Source text ->
-*-

From e19ee6e6b5b99d68d0995158d884c75675127c65 Mon Sep 17 00:00:00 2001
From: Kevin Day <thekevinday@gmail.com>
Date: Sat, 14 Sep 2019 15:59:45 -0500
Subject: [PATCH] Progress: begin converting byte_dump to using
 f_utf_character_is_valid()

The function, f_utf_character_is_valid(), can be a bit expensive, so only call it if the current character is not already known to be invalid.

The function, byte_dump_print_text(), will need to be updated as well, given that the invalid range now includes some sequences currently being swapped with a space.
---
 level_3/byte_dump/c/private-byte_dump.c | 85 ++++---------------------
 1 file changed, 12 insertions(+), 73 deletions(-)

diff --git a/level_3/byte_dump/c/private-byte_dump.c b/level_3/byte_dump/c/private-byte_dump.c
index 014efcf12..354b70d97 100644
--- a/level_3/byte_dump/c/private-byte_dump.c
+++ b/level_3/byte_dump/c/private-byte_dump.c
@@ -129,67 +129,18 @@
       }
 
       // At this point: an ASCII character is collected, the entire UTF-8 character sequence is collected, or an invalid UTF-8 was processed.
-
-      // Handle special case invalid situations, 0xc0 and 0xc1 are used for two-byte encoding of a 7-bit ASCII but are considered invalid by UTF-8.

-*-

Does each of these statements agree with the patch message and diff about byte_dump? Reply yes or no for each, and quote the deciding words exactly.
(a) Calling f_utf_character_is_valid() is always cheap.
(b) The function byte_dump_print_text() will need an update too.
(c) The patch changes two files.

Data segment ->
-*-

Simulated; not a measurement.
{"what": "Modifying a surface, as before an etch: added O, on bare Al(110)", "coverage": "6 O atoms in the cell, which is 6.7 per nm², or 3/4 for each (1×1) cell of the unreconstructed face", "series": "The coverage changes, through 1, 2, 4, 6, 8, 12, 16 and 24 in the cell.", "method": "Plane-wave PAW DFT in our DFT code, with a smooth cutoff centred on 570 eV, a shifted 3×4 mesh, a dipole correction, and Gaussian smearing of 0.2 eV, extrapolated to zero. Slabs and gases were relaxed in r²SCAN+rVV10. RPBE and rev-vdW-DF2 are single points on the r²SCAN+rVV10 structures and lattice, and of those only rev-vdW-DF2 has dispersion. The cell keeps the untreated lattice, so a modified layer can be strained. Energies have no zero-point, thermal or spin–orbit terms, and none is a barrier. Each slab's energy had a search for lower electronic states, spin-polarised ones included. Each gas is the lowest of a few shapes, in each functional's own lowest spin, which needn't be the measured ground state.", "starting_surface": "Al₆₄, over 90.0 Å². The slab was cut from the bulk crystal, with 8 atomic layers. The lowest 3 are held at the bulk's places.", "search": "Basin hopping with short anneals, on the learned potentials PET-MAD-XS and PET-MAD-S (1.6), which have no spin, tried 6,303 structures, with the added atoms on the surface, in its bonds and beneath it. From the lowest, 200 more were tried on another learned potential. The surface's own atoms could move, but none was added or lost. A structure didn't count if a molecule had come off, if two like added atoms had bonded, if one lay among the held atoms, or if it stood over 6 Å above the starting top. DFT calculated 19 of them and relaxed 7, with PET-MAD-S choosing the optimiser's steps. DFT ranked them without spin, apart from the few that had a search for lower states. The lowest in this cell needn't be the real surface's form, nor one that it can reach.", "known_errors": "This kind's check against measurements passed for structures, and missed for energies and levels. In r²SCAN+rVV10, 25 bond lengths of adatoms on metals, Si and Ge were off by a mean 1.3% (0.03 Å), and the commonest site was right in all 30 layers, though for I on Ni(100) the lowest structure was a rebuilt one, and not the measured overlayer. It overbound H, O, Cl and I on metals by a mean 12% of the bond to the free atom (0.41 eV in 14 cases, against a mark of 8%), and by 28% in the four with a halogen. On those 14, rev-vdW-DF2 erred by 12% and RPBE by 5%. They take the lowest calculated coverage, which can be below the measured one. In r²SCAN+rVV10, eight changes of a work function, ionisation energy or electron affinity were off by a mean 38% (0.51 eV, against a mark of 25%), and 11 of 12 measured signs were right. The largest error was 87% (2.6 eV), for O on diamond, where the search found a rebuilt layer that the real surface needn't have. Against nine measured enthalpies of reactions among main-group gases, the bare electronic energies were off by a mean 2% (0.16 eV) in r²SCAN+rVV10, 8% in RPBE, 5% in rev-vdW-DF2 and 2% in HSE06. Against four of tungsten's fluorides, which also lack spin–orbit coupling, r²SCAN+rVV10 overbound by a mean 7% (0.9 eV). Removal energies haven't been checked against measurements, and aren't etch rates. They can jump by several eV between coverages, with how well the hole heals. RPBE's removal energies can be far below the others'. In one test each on Si, TiN and HfO₂, relaxing the slabs in RPBE at its own volume raised them by 1, 5 and 19% (up to 0.65 eV), which closed under a fifth of that difference. A second search, twice as hard and from another seed, lowered the mean reaction energy by over 0.02 eV in none of 30 plain overlayers, and in 6 of 42 rebuilt layers, by up to 6% (and by 25% in one further case, on TaN). On the same structures and one k-point, VASP differed from our DFT code by a mean 1% in both 27 reaction energies (0.01 eV) and 13 removal energies (0.05 eV). A search can miss more than its repeat shows. Series from different starting surfaces reached the same atoms in 15 rebuilt layers, and in 10 of those one ended higher in r²SCAN+rVV10, by 1 to 95% of its mean reaction energy (0.02 to 0.46 eV). A rebuilt layer's shift of levels depends on the structure that its search ended in, which all the methods share. In 42 such layers a second search moved it by a mean 23% (0.23 eV) in r²SCAN+rVV10, and by up to 2 eV, with a change of sign. It moved only one of 30 plain overlayers' shifts.", "lowest_structure_in_r²SCAN+rVV10": "Back bonds broken in the cell: 18. Added atoms that lie beneath a neighbour: 1. Atoms that lie over 1.2 Å from the starting places that they best match: 5 Al (up to 3.3 Å; 3 lifted by over 1.5 Å, and at most 2.3). New bonds among the surface's own atoms: 6 Al–Al.", "reaction_energies_eV (negative is downhill)": [{"reaction": "1/2 O₂(g) → O(surface)", "mean_from_the_starting_surface": {"r²SCAN+rVV10": -4.72, "RPBE": -4.08, "rev-vdW-DF2": -4.61}, "methods_on_its_sign": "they agree", "mean_from_4_to_6_in_the_cell": {"r²SCAN+rVV10": -5.05, "RPBE": -4.36, "rev-vdW-DF2": -4.89}}, {"reaction": "O(g) → O(surface)", "mean_from_the_starting_surface": {"r²SCAN+rVV10": -7.56, "RPBE": -6.98, "rev-vdW-DF2": -7.69}, "methods_on_its_sign": "they agree"}, {"reaction": "H₂O(g) → O(surface) + H₂(g)", "mean_from_the_starting_surface": {"r²SCAN+rVV10": -2.24, "RPBE": -1.72, "rev-vdW-DF2": -2.18}, "methods_on_its_sign": "they agree"}], "taking_off_an_atom": {"about": "The energy to take one atom of the surface into the gas, alone or with ligands from within 5 Å. PET-MAD-S ranked up to 12 unlike atoms that have enough within that reach, and DFT relaxed what the easiest of those left behind. That had no further search, so each value is an upper bound on its reaction's energy in this cell. A lone atom was taken from a modified site. Bonds and moves are net changes, since a like atom can drop into the hole. Only these products were tried.", "from_this_surface": [{"leaves_as": "Al(g)", "its_unpaired_electrons_in_r²SCAN+rVV10": 1, "energy_eV": {"r²SCAN+rVV10": 4.61, "RPBE": 4.04, "rev-vdW-DF2": 4.18}, "methods_on_the_sign": "they agree", "bonds_cut": {"Al–Al": 7, "Al–O": 4}, "net_bonds_gained_by_the_rest": {"Al–Al": -2, "Al–O": 4}, "atoms_tried": 4, "largest_move_of_the_rest_Å": 1.68}, {"leaves_as": "AlO(g)", "its_unpaired_electrons_in_r²SCAN+rVV10": 1, "energy_eV": {"r²SCAN+rVV10": 6.75, "RPBE": 5.64, "rev-vdW-DF2": 6.15}, "methods_on_the_sign": "they agree", "bonds_cut": {"Al–Al": 8, "Al–O": 3}, "net_bonds_gained_by_the_rest": {"Al–Al": 1, "Al–O": 1}, "its_ligands": "It had none of its 1 ligand, and took 1 from other atoms.", "atoms_tried": 9, "largest_move_of_the_rest_Å": 1.59}], "from_the_starting_surface": [{"leaves_as": "Al(g)", "its_unpaired_electrons_in_r²SCAN+rVV10": 1, "energy_eV": {"r²SCAN+rVV10": 3.92, "RPBE": 3.27, "rev-vdW-DF2": 3.48}, "methods_on_the_sign": "they agree", "bonds_cut": {"Al–Al": 7}, "atoms_tried": 3, "largest_move_of_the_rest_Å": 0.09}]}, "the_modified_layer": {"about": "All in r²SCAN+rVV10, as means over each group. For the surface's own atoms, two numbers are the values before and after the modification. Bonds are judged by distance. A back bond joins two of the starting surface's atoms, other than H and terminal groups, and counts as broken once it's 25% longer or another atom has gone into it. ICOHP (more negative for a stronger covalent bond, and not a bond energy) and the bond order ICOBI come from our DFT code's own, still provisional projection, and compare only between bonds of the same elements. Bader's charges are left out where their basins are in doubt. Löwdin's depend on the projection, and show only trends.", "added_atoms": [{"atoms": "4 O, bonded to 3 Al", "height_over_those_Å": 0.47, "Bader_charge_e": -1.76, "Löwdin_charge_e": -0.82, "O–Al": {"length_Å": 1.841, "range_Å": [1.79, 1.92], "ICOHP_eV": -5.28, "ICOBI": 0.52}}, {"atoms": "1 O, bonded to 3 Al, with at least one of those over 0.6 Å above it", "height_over_those_Å": -0.27, "Bader_charge_e": -1.79, "Löwdin_charge_e": -0.85, "O–Al": {"length_Å": 1.813, "range_Å": [1.77, 1.83], "ICOHP_eV": -5.14, "ICOBI": 0.47}}, {"atoms": "1 O, bonded to 2 Al", "height_over_those_Å": 1.13, "Bader_charge_e": -1.68, "Löwdin_charge_e": -0.87, "O–Al": {"length_Å": 1.724, "ICOHP_eV": -6.99, "ICOBI": 0.77}}], "lowest_and_highest_added_atom_over_the_starting_top_Å": [0.33, 2.72], "mean_distance_to_the_nearest_like_added_atom_Å": {"O": 2.46}, "the_surface's_atoms": [{"atoms": "5 Al, bonded to 1 O of the added atoms", "rise_Å": -0.16, "Bader_charge_e": [-0.04, 0.65], "change_of_Löwdin_charge_e": 0.41, "back_bonds_an_atom": {"before": 7.8, "kept": 6.6, "broken": 1.2, "new": {"Al": 1.2}}, "kept_back_bonds": {"to": "Al", "length_Å": [2.797, 2.916], "ICOHP_eV": [-2.06, -1.7], "ICOBI": [0.334, 0.25]}}, {"atoms": "3 lifted Al, bonded to 4 O of the added atoms", "rise_Å": 1.84, "Bader_charge_e": [-0.02, 2.52], "change_of_Löwdin_charge_e": 1.27, "back_bonds_an_atom": {"before": 8.3, "kept": 3.7, "broken": 4.7, "new": {"Al": 1.3}}, "kept_back_bonds": {"to": "Al", "length_Å": [2.797, 2.928], "ICOHP_eV": [-2.28, -0.81], "ICOBI": [0.377, 0.073]}}], "broken_back_bonds_in_the_cell": 18}, "levels_eV": {"work_function_before_and_after": {"r²SCAN+rVV10": [4.18, 4.55], "RPBE": [4.03, 4.37], "rev-vdW-DF2": [4.26, 4.67]}, "its_change": {"r²SCAN+rVV10": 0.37, "RPBE": 0.35, "rev-vdW-DF2": 0.41}}, "other_structures": {"others_that_r²SCAN+rVV10_relaxed_to_within_0.01_to_0.2_eV_a_cell": 5, "some_with_other_sites_or_bonds (which needn't be the next lowest)": [{"r²SCAN+rVV10_energy_above_this_one_eV_a_cell": 0.16, "added_atoms": "3 O bonded to 2 Al; 2 O bonded to 3 Al; 1 O bonded to 3 Al, with at least one of those over 0.6 Å above it. Broken bonds of the surface's own: 14. New ones: 1."}, {"r²SCAN+rVV10_energy_above_this_one_eV_a_cell": 1.0, "added_atoms": "4 O bonded to 3 Al; 2 O bonded to 2 Al. Broken bonds of the surface's own: 0."}]}, "structure": {"about": "Relaxed in r²SCAN+rVV10, in Cartesian Å, and without its 40 deepest atoms.", "cell": [[11.281, 0.0, 0.0], [0.0, 7.977, 0.0], [0.0, 0.0, 29.0]], "added": ["O 5.12 1.99 14.54", "O 3.57 7.45 13.26", "O 3.57 4.52 13.26", "O 6.01 4.58 12.92", "O 6.01 7.39 12.92", "O 4.55 1.99 12.14"], "others": ["Al 4.88 0.71 13.41", "Al 4.88 3.28 13.41", "Al 4.73 5.98 12.81", "Al 2.41 7.65 11.90", "Al 2.41 4.31 11.90", "Al 11.05 4.05 11.79", "Al 11.05 7.91 11.79", "Al 6.94 4.60 11.36", "Al 6.94 7.37 11.36", "Al 9.34 5.98 10.78", "Al 1.39 1.99 10.62", "Al 9.83 1.99 10.55", "Al 4.22 1.99 10.40", "Al 7.12 1.99 10.37", "Al 1.10 5.98 10.33", "Al 4.23 5.98 10.26", "Al 2.80 3.96 9.09", "Al 2.80 0.02 9.09", "Al 11.24 3.92 9.04", "Al 11.24 0.07 9.04", "Al 8.46 7.96 9.02", "Al 8.46 4.01 9.02", "Al 5.65 3.95 9.00", "Al 5.65 0.04 9.00"]}, "run_times": ["r²SCAN+rVV10 relaxation of the starting surface in our DFT code, with other functionals' single points (64 atoms): 290 s on 16 vCPUs (AMD EPYC).", "r²SCAN+rVV10 relaxations of a gas in our DFT code, with other functionals' single points, 6 runs (1 to 3 atoms): 29 to 1,029 s each on 8 vCPUs (AMD EPYC).", "relaxations with the treatment undone, on the learned potential PET-MAD-S (1.6): 60 s on 32 vCPUs (AMD EPYC 9755).", "r²SCAN+rVV10 relaxations of the surfaces that products leave behind, in our DFT code, with other functionals' single points, 2 runs (63 to 68 atoms): 539 to 1,037 s each on 32 vCPUs (AMD EPYC, AMD EPYC 9755).", "basin hopping on the learned potentials PET-MAD-XS and PET-MAD-S (1.6), 2 runs (70 atoms): 941 to 1,014 s each on 16 vCPUs (AMD EPYC).", "random changes to structures, with no calculation: 6 s on 4 vCPUs (AMD EPYC).", "relaxations with a learned potential, and not DFT (70 atoms): 20 s on one shared H100.", "r²SCAN+rVV10 relaxations of a coverage's candidates in our DFT code, with other functionals' single points (70 atoms): 1,487 s on 32 vCPUs (Intel Xeon)."]}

-*-

Response below ->
(a) No: "can be a bit expensive"
(b) Yes: "will need to be updated as well"
(c) No: "1 file changed"